Design of a subsonic transport aircraft begins by establishing its range requirements and the number of passengers it needs to carry. Economic and technical parameters have to be considered with projected market conditions to arrive at design goals. Having established these goals, the aerodynamic design can begin. One of the most important elements is the wing. Wing shape determines that lift is produced in the most efficient and stable manner for each flight mode. During take-off and landing, flaps on the leading and trailing edges of the wing are deployed to generate the extra lift required at the slower speed. As the airflow airspeed increases during the climb, these devices are retracted, and the wing assumes the optimum shape for higher cruise speeds. Forward flight generates "drag," which is manifest in several forms. One is the drag produced by the lift (induced drag). This induced drag varies directly with lift produced. Another is the resistance of the air as it flows over the outer surfaces of the aircraft (termed zero lift drag), which is independent of lift. Sub-components of zero lift drag include skin-friction drag, form drag, roughness or excrescence drag, and interference drag caused by interaction effects of various parts of the aircraft. These drag components, of course, are balanced by the thrust of the engines.

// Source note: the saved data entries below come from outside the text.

Simulation summary

[r2SCAN with semicore states] low-density amorphous InGaZnO4 (5.24 g/cm³), O atom (bonded to 2 Ga and 1 Zn at 1.84 to 1.98 Å), pristine, quenched model 3 (remark: such values missed their lab check; a learned potential made the glass): quadrupole coupling C_Q of ¹⁷O = 5.18 MHz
Calculated properties

The point defect F(O) in c-indium sesquioxide (charge state +1, free-carrier scattering neglected) was studied in HSE06 (partly with r2SCAN force constants) + T-matrix and Boltzmann transport (remark: the same calculation in r2SCAN missed its lab check on dopants that give free carriers; the defect's scattering is probably a little low; the change in the bonds probably reaches beyond the atoms calculated), where its lattice thermal conductivity at 300 K (1e17 defects/cm³) equals 12.8 W/(m K), its lattice thermal conductivity at 300 K (1e18 defects/cm³) equals 12.8 W/(m K), its lattice thermal conductivity at 300 K (1e19 defects/cm³) equals 12.7 W/(m K), its lattice thermal conductivity at 300 K (1e20 defects/cm³) equals 12.4 W/(m K) and its lattice thermal conductivity at 300 K (1e21 defects/cm³) equals 10.5 W/(m K).
Within r2SCAN+rVV10 with PBEsol's Born charges and ε∞, Ca-doped BaTiO₃ perovskite (7 Ca replacing Ba per 8 f.u.) (one quasi-random cell, stress-free, space group Pm, pseudocubic axes a ≤ b ≤ c, single domain at 0 K and fixed strain) (remark: this method missed its lab check; a very soft mode makes the permittivity uncertain along one axis; the cell is polar, so this may be a frozen ferroelectric's response) is found to have a mean static permittivity of 121, a static permittivity along a of 219, a static permittivity along b of 67.4 and a static permittivity along c of 77.5.
Randomly distributed substitutional Si on V sites in vanadium disilicide (VSi₂) (space group P6₂22) (12.2 defects per 100 lattice sites, i.e. 37% of the V sublattice, static lattice, directionally averaged) was studied in PBEsol + Kubo-Greenwood (remark: not checked against measurements; the host has few or slow carriers, so it may be off severalfold; the lattice partly rebuilt itself on relaxing; not fully relaxed), where its residual resistivity equals 174 μΩ cm and its residual resistivity per defect concentration equals 14 μΩ cm per % of sites.
the gas-phase reaction In(tfac) → In + tfac (tfac: trifluoroacetylacetonato) was studied in r2SCAN-D4//PBE0-D3(BJ) (remark: not checked against measurements; spin-orbit coupling is treated only roughly), where its bond dissociation enthalpy at 298 K equals 388.4 kJ/mol.
Within HSE06-D3(BJ)//r2SCAN+rVV10, the reaction SiH2Cl2(g) → SiHCl2* + H* (dissociative adsorption) at the two atoms of one dimer (bare Si and bare Si) on clean Si(001)-(2×1) with one subsurface Ge atom just below the reaction site (2.36 nm² surface cell) (remark: not checked against measurements) is found to have an adsorption energy before reaction (negative if bound) of -0.62 eV and a reaction energy (from the separated reactants to the product) of -2.51 eV.
polar orthorhombic (Pca21) Hf0.5Zr0.5O2 with Y on 6.25% of the cation sites and compensating vacancies on 1.56% of the O sites ((111) film at +2% biaxial strain, one quasi-random Hf15Zr15Y2O63 cell) was studied in PBEsol (remark: not checked against measurements), where its mean static permittivity (at fixed strain) equals 27.8, its static permittivity normal to the film (at fixed strain) equals 26.3, its mean optical permittivity equals 5.23, its static permittivity along the long axis a (at fixed strain) equals 22.6, its static permittivity along b (at fixed strain) equals 29.4 and its static permittivity along the polar axis c (at fixed strain) equals 31.5.
Within rev-vdW-DF2 with HSE06 band edges, the point defect Niᵢ in GeSi₃ (space group P4̄m2) (chemically ordered alloy, elemental reservoirs (Δμi = 0 for all species)) (remark: a lower state may be missing; not checked against measurements) is found to have a formation energy with Fermi level in mid gap of 0.87 eV and a most stable charge with Fermi level in mid gap of 0.00 e.
Within harmonic transition-state theory on r2SCAN+rVV10//rev-vdW-DF2, Ta(CH₃)₂Cl₂* → Ta(CH₃)Cl₂* + CH₃* on Si-terminated TaSi₂(101̄2) (remark: the same calculation in rev-vdW-DF2 missed its lab check on barriers; the surface itself rearranges; the saddle has no imaginary mode on a rigid slab; the saddle is mainly another motion than the bond's breaking) is found to have a log10 of the forward rate constant in s⁻¹ (200 °C) of 8.8, a log10 of the forward rate constant in s⁻¹ (300 °C) of 9.5, a log10 of the forward rate constant in s⁻¹ (400 °C) of 10.0 and a log10 of the backward rate constant in s⁻¹ (300 °C, per site at unit coverages) of -3.2.
Within optB88-vdW//rev-vdW-DF2, CH₂C(O)CHC(C)O/Mo(111) (remark: the same calculation in rev-vdW-DF2 missed its lab check) is found to have a formation energy (against CH4(g), H2O(g) and H2(g)) of 3.06 eV.
The band of the O-H stretch of hydrogen-bonded OH bonded to two Hf (the higher in wavenumber of 2 such; one mode per cell) at the reacting site after the step O-H* + Hf(OMe)4 → O-Hf(OMe)3* + MeOH on hydroxylated (1̄11) face of monoclinic-phase HfO₂ with singly coordinated OH at 2.3 nm⁻² and bridging OH at 2.3 nm⁻² (cell area 1.3 nm²) was studied in rev-vdW-DF2 (remark: not checked against measurements; the product may have lower forms), where its infrared intensity (per cell, field normal to the surface) equals 34 km/mol.
The reaction Si-O + H2O → Si-OH + H-O of one molecule with one Si-O bond in borophosphosilicate glass (Si₂₈B₆P₄O₇₅, B:P:Si = 3:2:14) (single reaction site picked for a low TS: breaking bond 1.62 Å, first shell of attacked Si 4 O, first shell of leaving O 2 Si, angle at leaving atom 133°) was studied in transition-state theory on r2SCAN+rVV10 (remark: not checked against measurements; the glass is a bond-switching model; may be several orders of magnitude too high; no tunnelling or back reaction), where its log10 of the rate constant in s⁻¹ (once the molecule is beside the bond, 25 °C) equals -7.1 and its log10 of the rate per bond in s⁻¹ (in equilibrium with the gas at 1 bar, 25 °C) equals -7.1.
The etch step (*N)2(*NH)SiCl + HF(g) + H2O(g) → (*N)2(*NH)SiF + HCl(g) + H2O(g) (HF replacing Cl, with H2O as the proton's relay) on β-Si₃N₄(0001) (NH₂: 6.0 nm⁻², NH: 6.0 nm⁻²) (1.50 nm² surface cell) was studied in HSE06-D3(BJ)//r2SCAN+rVV10, where its calculated gap of the thin slab with its surface states (before the step) equals 4.36 eV, its highest occupied level of the slab (before the step, relative to vacuum) equals -5.13 eV, its lowest unoccupied level of the slab (before the step, relative to vacuum) equals -0.77 eV, its calculated gap of the thin slab with its surface states (after the step, with any gaseous product gone) equals 4.37 eV, its highest occupied level of the slab (after the step, with any gaseous product gone, relative to vacuum) equals -5.13 eV and its lowest unoccupied level of the slab (after the step, with any gaseous product gone, relative to vacuum) equals -0.77 eV.
Within ωB97M-V//ωB97X-D3(BJ), electron-impact ion-pair formation from gas-phase RuOCl giving RuO⁺ and Cl⁻ (remark: not checked against measurements; a ground state's spin is unsure) is found to have a thermochemical threshold energy at 0 K of 8.41 eV.
Within scalar-relativistic PBE0, a neutral Sc atom interacting with a neutral Mn atom in vacuum (lowest-energy state found, with respect to the isolated atoms) (remark: not checked against measurements) is found to have an interaction energy (0.2 Å apart) of 9883.4 eV, an interaction energy (0.25 Å apart) of 6140.8 eV, an interaction energy (0.3 Å apart) of 3954.7 eV, an interaction energy (0.35 Å apart) of 2644.1 eV, an interaction energy (0.4 Å apart) of 1842.3 eV and an interaction energy (0.45 Å apart) of 1335.2 eV.
a neutral Na atom interacting with a neutral Pb atom in vacuum (lowest electronic state found, interaction energy divided by the bare nuclear Coulomb repulsion) was studied in scalar-relativistic r2SCAN (remark: not checked against measurements; lacks spin-orbit coupling, which matters here), where its screening function (0.9 Å apart) equals 0.0129, its screening function (1 Å apart) equals 0.00930, its screening function (1.1 Å apart) equals 0.00659, its screening function (1.2 Å apart) equals 0.00468, its screening function (1.3 Å apart) equals 0.00336 and its screening function (1.4 Å apart) equals 0.00243.
Within transition-state theory with Eckart tunneling on PBE0-D3(BJ)//ωB97X-D3(BJ), the gas-phase ligand exchange TiBr4 + SiH(CH3)3 → TiHBr3 + SiBr(CH3)3 (remark: not checked against measurements) is found to have a log10 of the rate constant in cm³ molecule⁻¹ s⁻¹ (100 °C, high-pressure limit) of -26.3, a log10 of the rate constant in cm³ molecule⁻¹ s⁻¹ (200 °C, high-pressure limit) of -23.8, a log10 of the rate constant in cm³ molecule⁻¹ s⁻¹ (300 °C, high-pressure limit) of -22.2 and a log10 of the rate constant in cm³ molecule⁻¹ s⁻¹ (400 °C, high-pressure limit) of -21.0.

Lift and drag components also create other forces that are controlled by vertical and horizontal tail surfaces, thus enabling the aircraft to be flown accurately. These control surfaces also provide the means to trim the aircraft in level flight, minimizing control inputs during steady parts of the flight profile. In addition to these controls, sections of the trailing edge of the main wing are hinged to form movable control surfaces to control the lateral roll of the aircraft about its longitudinal axis.
All such surfaces and associated maneuvering add, in small measure, to the overall energy required to propel the aircraft forward. A detailed knowledge of the aerodynamic processes involved is therefore called for if this energy is to be minimized.
A well-established equation used in the design process is the Breguet Range Equation (Corning, 1977). The equation provides a basis for comparisons of competing designs by taking into account all of the principal variables-take-off and landing weights, thrust/fuel flow, aerodynamics and speed, as well as mission requirements and passenger load-and providing a figure of merit for the efficiency for each candidate design.